Friday, December 26, 2014

Issues

There were some issues getting our solar panels started (there was an electrical short), but they were finally fixed and the system was activated on December 11.

Since December 11 we have barely seen the sun.

Days are so short leading up to Christmas, and the weather remained cloudy, gloomy and overcast every day. There was a bit of sticky snow that covered them even after the rest of the roof melted.

It's been nothing but steely gray skies and simply no sun. Day after day.

A spot of sun on Christmas day and finally some visible sky today, but it was almost as if our solar panels had shut down the sun.

Could that be? Correlation or causation? Hard to tell.

Two days before Christmas men with chainsaws came. They took down the struggling spruces on the berm. It needed to be done, but the minute those big bulky trees were felled, I panicked. Bare space.

These are the two that came down.

Now there are no spruces flanking the river birch. The scene looks a little grim on a wet gray day.

We originally planted five dense spruce trees in a staggered row in 2005 to screen us from the road and houses behind. We added little pyramidal blue hollies in between each spruce. Later I added two big rangy river birches. And some spicebush shrubs. Over the next 9 years it all got way too crowded.

But I loved the complexity and lushness of this berm as it all grew together, and it really did screen our view. There was a brief moment a year or two ago when all the plants were in harmony, the right size next to each other.

It looked especially nice in winter. Not as crowded then as in the height of summer when the birches and yellowroot and spicebushes were in full leaf.

But plants grow. By early 2014 we had to take out the holly bushes that had been planted in between each spruce. They were too crowded.

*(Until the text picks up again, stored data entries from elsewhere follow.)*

Relaxed structures from a DFT study of the aqueous equilibrium [Ru(H2O)6]³⁺ + CHN4⁻ ⇌ [Ru(CH2N4)(OH)(H2O)4]²⁺ + H2O; ligand, in any protonation state: tetrazolate

They can include metastable forms and fragments. Learned potentials proposed many of the starting structures.

A dissolved species (1 C, 11 H, 4 N, 5 O and 1 Ru atoms, charge +2, doublet), relaxed in B3LYP-D4 in a continuum of water:
22
pbc="F F F"
Ru -0.022 -0.824 -0.195
C 0.513 3.152 0.411
N 0.362 2.099 -0.369
N 0.225 1.061 0.473
N 0.288 1.416 1.715
N 0.468 2.727 1.685
H 0.652 4.186 0.101
O -2.139 -0.604 -0.141
O -0.079 -0.05 -2.105
O 1.858 -1.147 -0.268
O -0.191 -1.603 1.713
O -0.263 -2.821 -0.897
H 0.548 3.266 2.553
H -2.658 -1.29 -0.594
H -2.512 0.251 -0.415
H 0.435 -0.531 -2.777
H 0.202 0.888 -2.131
H 2.389 -0.347 -0.115
H 0.011 -2.553 1.788
H 0.29 -1.156 2.431
H 0.557 -3.191 -1.268
H -0.934 -2.929 -1.593

A dissolved species (1 C, 11 H, 4 N, 5 O and 1 Ru atoms, charge +2, doublet), relaxed in B3LYP-D4 in a continuum of water:
22
pbc="F F F"
Ru -0.029 -0.805 -0.275
C 0.57 2.597 1.854
N 0.411 1.291 1.767
N 0.24 1.051 0.456
N 0.29 2.128 -0.258
N 0.495 3.104 0.612
H 0.734 3.181 2.758
O -2.14 -0.636 -0.065
O -0.253 -0.106 -2.205
O 1.846 -1.093 -0.498
O -0.027 -1.506 1.662
O -0.294 -2.801 -0.973
H 0.574 4.078 0.302
H -2.675 -1.193 -0.655
H -2.539 0.251 -0.087
H 0.069 -0.702 -2.904
H 0.105 0.779 -2.401
H 2.387 -0.343 -0.197
H 0.438 -2.347 1.82
H 0.308 -0.854 2.309
H 0.502 -3.164 -1.401
H -1.012 -2.911 -1.62

A dissolved species (1 C, 11 H, 4 N, 5 O and 1 Ru atoms, charge +2, doublet), relaxed in B3LYP-D4 in a continuum of water:
22
pbc="F F F"
Ru -0.203 -0.702 -0.203
C 0.621 2.268 -0.291
N 1.343 3.077 0.487
N 1.802 2.4 1.544
N 1.375 1.197 1.427
N 0.638 1.079 0.299
H 0.123 2.541 -1.219
O -1.062 -2.576 -0.741
O 1.445 -1.392 -0.88
O -0.802 -0.046 -2.076
O 0.196 -1.328 1.723
O -2.099 -0.035 0.488
H 1.557 4.07 0.358
H -0.442 -3.322 -0.656
H -1.846 -2.827 -0.224
H 2.21 -0.841 -0.642
H -0.154 0.466 -2.591
H -1.112 -0.762 -2.66
H 0.866 -0.775 2.171
H 0.473 -2.256 1.818
H -2.123 0.466 1.322
H -2.804 -0.702 0.546

A dissolved species (1 C, 11 H, 4 N, 5 O and 1 Ru atoms, charge +2, doublet), relaxed in B3LYP-D4 in a continuum of water:
22
pbc="F F F"
Ru 0.434 -0.522 0.147
C -1.382 1.935 0.353
N -0.847 0.966 -0.377
N -1.305 1.103 -1.642
N -2.093 2.113 -1.707
N -2.151 2.64 -0.479
H -1.23 2.127 1.412
O 0.78 0.403 1.788
O -1.122 -1.606 0.961
O 0.002 -1.524 -1.678
O 1.8 -2.083 0.636
O 1.976 0.43 -0.842
H -0.357 -0.962 -2.388
H 2.873 0.187 -0.552
H 1.424 -2.806 1.168
H -0.875 -2.243 1.656
H 1.423 -0.084 2.332
H -2.724 3.465 -0.281
H -1.877 -1.1 1.309
H 1.948 1.403 -0.872
H 2.588 -1.785 1.124
H 0.715 -2.057 -2.069

A dissolved species (1 C, 11 H, 4 N, 5 O and 1 Ru atoms, charge +2, doublet), relaxed in B3LYP-D4 in a continuum of water:
22
pbc="F F F"
Ru -0.354 0.373 0.272
C 2.152 -1.971 -1.813
N 1.84 -0.782 -1.31
N 0.676 -1.005 -0.704
N 0.29 -2.264 -0.826
N 1.205 -2.895 -1.522
H 3.054 -2.178 -2.386
O -1.851 -1.033 0.685
O 0.628 -0.106 1.984
O -1.338 0.844 -1.443
O 1.163 1.747 -0.163
O -1.436 1.842 1.277
H -1.574 -1.911 0.354
H -2.04 -1.151 1.634
H 1.249 0.55 2.35
H 0.102 -0.468 2.72
H -2.304 0.717 -1.455
H -1.141 1.704 -1.856
H 0.862 2.524 -0.668
H 1.832 1.301 -0.724
H -2.069 1.558 1.96
H -0.946 2.603 1.635

A dissolved species (1 C, 11 H, 4 N, 5 O and 1 Ru atoms, charge +2, doublet), relaxed in B3LYP-D4 in a continuum of water:
22
pbc="F F F"
Ru 0.167 0.375 0.416
C -0.829 -2.384 -2.326
N -0.677 -2.028 -1.056
N -0.262 -0.765 -1.143
N -0.164 -0.364 -2.398
N -0.517 -1.368 -3.165
H -1.162 -3.367 -2.653
O 0.634 1.565 2.063
O 0.663 1.972 -0.845
O 2.08 -0.312 0.385
O -0.328 -1.243 1.643
O -1.749 1.053 0.444
H 0.236 1.334 2.921
H 0.566 2.531 1.963
H 0.56 1.7 -1.779
H 1.583 2.28 -0.758
H 2.324 -0.984 1.047
H 2.8 0.343 0.34
H -0.658 -1.972 1.075
H -1.031 -1.059 2.291
H -1.885 2.018 0.424
H -2.349 0.676 1.112

A dissolved species (1 C, 11 H, 4 N, 5 O and 1 Ru atoms, charge +2, doublet), relaxed in B3LYP-D4 in a continuum of water:
22
pbc="F F F"
Ru 0.177 -0.302 -0.464
C -1.326 1.602 2.735
N -1.126 0.48 2.054
N -0.453 0.892 0.981
N -0.248 2.198 1
N -0.79 2.67 2.098
H -1.853 1.658 3.685
O 1.93 -0.57 0.53
O 0.825 -1.566 -1.988
O 0.956 1.346 -1.498
O -0.613 -1.92 0.602
O -1.575 -0.031 -1.455
H 2.748 -0.261 0.101
H 1.908 1.282 -1.695
H 0.991 -2.499 -1.765
H -1.076 -1.572 1.393
H -2.188 -0.787 -1.511
H -1.269 -2.45 0.114
H 1.566 -1.265 -2.543
H -1.533 0.391 -2.332
H 0.846 2.154 -0.956
H 2.102 -1.45 0.912

A dissolved species (1 C, 11 H, 4 N, 5 O and 1 Ru atoms, charge +2, doublet), relaxed in B3LYP-D4 in a continuum of water:
22
pbc="F F F"
Ru -0.359 0.214 -0.196
C 2.485 -0.498 0.742
N 1.156 -0.411 0.942
N 0.926 -0.874 2.184
N 2.058 -1.22 2.703
N 3.061 -0.997 1.825
H 2.989 -0.198 -0.175
O -0.151 2.093 0.554
O -1.606 -0.233 1.418
O -0.565 -1.663 -0.946
O 0.913 0.751 -1.774
O -1.985 0.867 -1.323
H -0.748 2.355 1.279
H -0.103 2.831 -0.08
H -2.298 -0.889 1.219
H -1.04 -0.628 2.121
H -1.234 -2.241 -0.536
H -0.635 -1.761 -1.913
H 1.464 0.023 -2.113
H 0.455 1.117 -2.552
H -1.919 0.84 -2.294
H -2.863 0.52 -1.084

A dissolved species (1 C, 11 H, 4 N, 5 O and 1 Ru atoms, charge +2, doublet), relaxed in B3LYP-D4 in a continuum of water:
22
pbc="F F F"
Ru 0.307 0.195 0.576
C -0.284 -0.313 -2.406
N -0.673 0.191 -1.205
N -1.877 0.693 -1.352
N -2.174 0.485 -2.603
N -1.236 -0.127 -3.304
H 0.674 -0.795 -2.589
O -1.397 -0.487 1.515
O 1.363 0.195 2.425
O -0.199 2.027 0.795
O 2.103 0.738 -0.297
O 0.877 -1.834 0.29
H 0.997 0.788 3.105
H 0.241 -2.438 -0.131
H 0.207 2.418 1.587
H 2.345 0.337 -1.151
H -1.481 -0.23 2.451
H -3.071 0.782 -3.003
H 2.877 0.634 0.286
H 1.228 -2.301 1.067
H 1.425 -0.679 2.848
H -2.252 -0.279 1.096

A dissolved species (1 C, 11 H, 4 N, 5 O and 1 Ru atoms, charge +2, doublet), relaxed in B3LYP-D4 in a continuum of water:
22
pbc="F F F"
Ru 0.493 -0.045 -0.5
C -1.009 -0.454 2.145
N -0.944 0.08 0.932
N -2.069 0.807 0.744
N -2.809 0.736 1.789
N -2.167 -0.042 2.666
H -0.275 -1.096 2.625
O 1.511 -1.157 0.682
O -0.474 -1.656 -1.357
O 2.004 -0.109 -2
O 1.384 1.688 0.175
O -0.702 1.17 -1.775
H 2.319 1.788 -0.078
H 2.585 -0.89 -1.972
H 2.398 -1.348 0.332
H -1.043 -2.192 -0.777
H -0.253 1.878 -2.267
H -2.567 -0.248 3.586
H 1.332 1.873 1.129
H 0.102 -2.279 -1.835
H 1.658 -0.076 -2.909
H -1.474 1.572 -1.335

A dissolved species (1 C, 11 H, 4 N, 5 O and 1 Ru atoms, charge +2, doublet), relaxed in B3LYP-D4 in a continuum of water:
22
pbc="F F F"
Ru -0.158 0.461 0.707
C 0.418 -1.796 -2.62
N 0.153 -0.652 -2.019
N 0.166 -0.942 -0.707
N 0.422 -2.188 -0.473
N 0.581 -2.732 -1.67
H 0.496 -1.974 -3.691
O 0.119 1.95 -0.781
O 1.871 0.557 1.081
O -0.416 -0.815 2.11
O -2.172 0.516 0.268
O -0.545 1.954 2.171
H 0.796 -3.729 -1.769
H -0.457 2.733 -0.741
H 0.063 1.597 -1.69
H 2.169 1.369 1.528
H 2.471 0.418 0.326
H -0.241 -1.728 1.824
H -2.723 0.902 0.974
H -2.597 -0.322 0.014
H -0.392 1.649 3.083
H -0.023 2.769 2.075

A dissolved species (1 C, 11 H, 4 N, 5 O and 1 Ru atoms, charge +2, doublet), relaxed in B3LYP-D4 in a continuum of water:
22
pbc="F F F"
Ru -0.184 0.432 0.732
C 0.507 -1.909 -2.515
N 0.179 -0.76 -1.955
N 0.225 -0.997 -0.633
N 0.559 -2.215 -0.355
N 0.737 -2.795 -1.531
H 0.583 -2.124 -3.579
O -0.016 1.885 -0.804
O 1.83 0.692 1.102
O -0.34 -0.807 2.182
O -2.204 0.289 0.334
O -0.67 1.945 2.145
H 1.011 -3.78 -1.595
H -0.624 2.644 -0.775
H -0.062 1.511 -1.704
H 2.064 1.544 1.513
H 2.438 0.568 0.352
H -0.125 -1.718 1.92
H -2.47 0.101 -0.583
H -2.727 1.057 0.627
H -0.541 1.662 3.068
H -0.17 2.774 2.052

A dissolved species with 12 outer waters (1 C, 35 H, 4 N, 17 O and 1 Ru atoms, charge +2, doublet), relaxed in B3LYP-D4 in a continuum of water:
58
pbc="F F F"
Ru -0.281 0.071 0.226
C 1.42 2.58 -0.118
N 1.953 3.518 0.662
N 1.59 3.29 1.93
N 0.852 2.237 1.939
N 0.73 1.77 0.68
H 1.517 2.503 -1.198
O -1.361 -1.723 -0.25
O 1.232 -0.582 -0.854
O -1.217 1.022 -1.33
O 0.601 -0.794 1.88
O -1.908 0.693 1.399
H 2.569 4.343 0.406
H -0.727 -2.415 -0.562
H -1.788 -2.113 0.558
H 2.074 -0.302 -0.453
H -0.652 1.449 -2.046
H -1.923 0.47 -1.768
H 1.583 -0.588 1.862
H 0.533 -1.787 1.913
H -1.942 0.271 2.306
H -2.796 0.507 0.978
O 0.296 2.055 -3.216
H 0.758 1.219 -3.49
H -0.205 2.345 -3.993
O -3.832 -1.465 -4.602
H -4.244 -2.343 -4.639
H -3.086 -1.52 -5.22
O -4.27 0.313 0.205
H -4.822 -0.363 0.626
H -4.026 -0.061 -0.674
O -2.16 -2.866 2.066
H -1.278 -3.303 2.12
H -2.82 -3.574 2.103
O 0.813 -3.214 -0.854
H 1.038 -3.706 -1.657
H 1.167 -2.29 -0.961
O 3.14 -0.179 1.504
H 3.761 -0.916 1.607
H 3.511 0.556 2.051
O 1.52 -0.338 -3.51
H 1.394 -0.489 -2.534
H 0.965 -1.003 -3.945
O -3.117 -0.66 -2.085
H -2.604 -1.358 -1.629
H -3.353 -0.992 -2.985
O 0.473 -3.485 1.838
H 0.703 -3.612 0.888
H 1.114 -3.996 2.354
O -2.173 -0.641 3.681
H -2.181 -1.518 3.228
H -1.383 -0.653 4.243
O 3.545 5.632 0.127
H 4.251 5.451 -0.514
H 3.071 6.399 -0.235
O 4.158 1.906 2.986
H 4.349 1.657 3.904
H 3.471 2.59 3.055

A dissolved species with 12 outer waters (1 C, 35 H, 4 N, 17 O and 1 Ru atoms, charge +2, doublet), relaxed in B3LYP-D4 in a continuum of water:
58
pbc="F F F"
Ru -0.6 -0.041 0.373
C -0.435 3.453 2.51
N -0.282 2.795 1.373
N -0.619 1.528 1.658
N -0.963 1.386 2.901
N -0.853 2.588 3.444
H -0.258 4.514 2.673
O -2.268 0.725 -0.664
O 0.591 0.981 -0.913
O 0.903 -0.861 1.327
O -1.97 -1.003 1.564
O -0.583 -1.737 -0.891
H -1.082 2.749 4.471
H -2.552 0.09 -1.37
H -2.101 1.581 -1.156
H 0.831 0.547 -1.778
H 1.429 1.396 -0.545
H 1.112 -0.409 2.16
H -1.916 -2.024 1.597
H -2.002 -0.68 2.481
H 0.317 -1.943 -1.267
H -1.211 -1.642 -1.648
O -1.232 0.824 -4.147
H -0.329 0.51 -3.927
H -1.388 1.581 -3.538
O -2.481 -1.041 -2.682
H -3.219 -1.511 -3.096
H -2.104 -0.412 -3.359
O 1.864 -2.335 -1.835
H 1.904 -3.291 -1.607
H 2.473 -1.887 -1.2
O 0.242 4.178 -1.059
H 0.168 3.661 -0.224
H 1.1 3.928 -1.433
O 3.25 -0.881 0.061
H 2.402 -0.913 0.588
H 3.913 -1.34 0.598
O -1.786 2.821 -2.23
H -1.04 3.376 -1.879
H -2.514 3.435 -2.412
O 1.259 -0.099 -3.267
H 1.504 -1.011 -2.989
H 2.064 0.29 -3.641
O 1.811 -4.899 -0.816
H 1.167 -5.523 -1.187
H 2.638 -5.403 -0.746
O -1.775 -3.569 1.692
H -0.788 -3.692 1.609
H -2.157 -3.986 0.904
O -1.421 3.046 6.03
H -2.323 2.792 6.282
H -0.845 2.566 6.647
O 0.903 -3.594 1.557
H 0.971 -2.616 1.431
H 1.238 -4.002 0.732
O 2.91 1.847 -0.055
H 3.249 0.928 0.063
H 2.886 2.23 0.836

I kept cutting back the spicebushes on the back of the berm, and I hacked off river birch branches all the time to get them off the spruces. The spruces succumbed to branch dieback in these conditions, and the two on the right were becoming bare.

Now the berm is asymmetrical -- there are still three closely grouped on the left side, but the right half of this raised area has only the river birch and some empty ground.

I think I will get several more spicebushes (Lindera benzoin) and add them to the two that I had stuffed in behind the now felled spruces. I'll make a grove of lindera, which can get quite large and spreading.

Here are the two on the back of the berm, after hacking these back for a couple years to keep them away from the spruces.

And here is one we saw at Cornell Plantations that had never been pruned.

I think these wide spreading large shrubs under the river birch will fill out the empty side of the berm. In a group they will add bulk to counter the three remaining spruces on the left, although they are deciduous and will be open and bare in winter.

They will form a middle height between the ground cover yellowroot and the tall river birch. They are woodsy, which is the look I still want for this berm. They will get big enough to screen the road when in leaf.

They are slow growers, though, which will drive me crazy waiting and I will be tempted to plant other things among them to "fill in" and then I'll have the same problem with crowding as before.

I have such issues with overstuffing my gardens.